To what extent do ownership networks of media companies influence the slant and bias in their coverage?

Pick a few hot topics of debate, especially commercially relevant, such as net neutrality, social spending on welfare schemes, GST, etc or political topics like the debate on intolerance. Manually content-analyze the articles published in different media sources and code them on their slant and different types of biases for/against various perspectives. In parallel, find details from the Ministry of Corporate Affairs and other websites on the ownership structure of different media sources and their links with politicians/bureaucrats/companies. See if you can spot any trends in the coverage of issues and the relationship of media companies with other stakeholders.


In what ways do politicians engage on social media? What topics do they engage on?

Build a list of political personalities with Twitter or Facebook accounts, and categorize their messaging on social media in terms of whether they use it for broadcasting their ideas and schemes, or for deliberation by seeking inputs from the people, or for relationship building like birthday wishes and season greetings, etc. In the same way, analyze the topics on which different politicians choose to comment or not comment. Also explore the scope of using machine learning to do this classification.

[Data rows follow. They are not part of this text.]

According to r2SCANh, rock-salt KCl (space group Fm-3m) has a ΘD of 242 K. Experimentally, it has a Debye temperature of 230 K (sylvite).
At the r2SCANh level, CdI2-type HfTe2 shows a ΘD of 154 K.
At the B3LYP level, YLiF4 (space group I4_1/a, No. 88) shows a ΘD of 439 K.
According to B3LYP, Ru has a ΘD of 559 K. Measurements on Ru (P63/mmc) find a Debye temperature of 580 K (A3).
According to r2SCANh, half-Heusler ZrCoSb (space group F-43m) has a ΘD of 416 K. Measurements on it find a Debye temperature of 392 K (polycrystal, from elastic constants, from speeds of sound).
According to HSEsol, cubic Y2O3 has a ΘD of 501 K. Measurements on it find a Debye temperature of 460 K (approximate).
According to HSE06, Al20V2La (space group Fd-3m, No. 227) has a ΘD of 560 K. Measurements on it find a Debye temperature of 430 K (CeCr2Al20-type cubic, powder, calorimetric, heat capacity).
At the HSE06+D3 level, B1 RbBr shows a ΘD of 142 K. As measured, it has a Debye temperature of 132 K (calorimetric, from specific heat between half and 1.5 times theta).
At the HSE06 level, tetragonal InTlTe2 (space group I4/mcm, No. 140) shows a ΘD of 135 K. In experiments on it, the Debye temperature is 148 K (TlSe type).
At the HSE06+D3 level, PdPb2 (space group I4/mcm) shows a ΘD of 175 K. As measured, it has a Debye temperature of 147 K (single crystal, calorimetric, normal-state low-temperature specific heat).
At the HSEsol level, TaPbSe2 (space group P-6m2, No. 187) shows a ΘD of 191 K. Experiment gives it a Debye temperature of 144 K (single crystal, calorimetric, low-temperature heat capacity).
According to HSEsol, olivine Co2SiO4 has a ΘD of 579 K. Measurements on it find a Debye temperature of 548 K (single crystal, from elastic constants, mean sound speed from measured single-crystal elastic constants).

Understand the challenges in building interesting news analysis tools by carefully examining the performance and pitfalls

Build a tool which given a search term or a set of entities, fetches articles related to it and arranges them in various ways, such as clustered on timeline or around specific entities or topics. This need not be done in an online manner, can be conceived as a batch system which comes back with its analysis after a while, or also as a database driven which assembles a large corpus on which it runs queries.


Is the slant taken by popular columnists consistent over time, is it related to their personal social networks with other personalities or companies?

Build a list of popular columnists and examine their articles over a period of time. Analyze the articles across topics, entities mentioned, political slant, etc and label them according to the affiliations they display. Explore the scope of automated and semi-automated tools in conducting the analysis.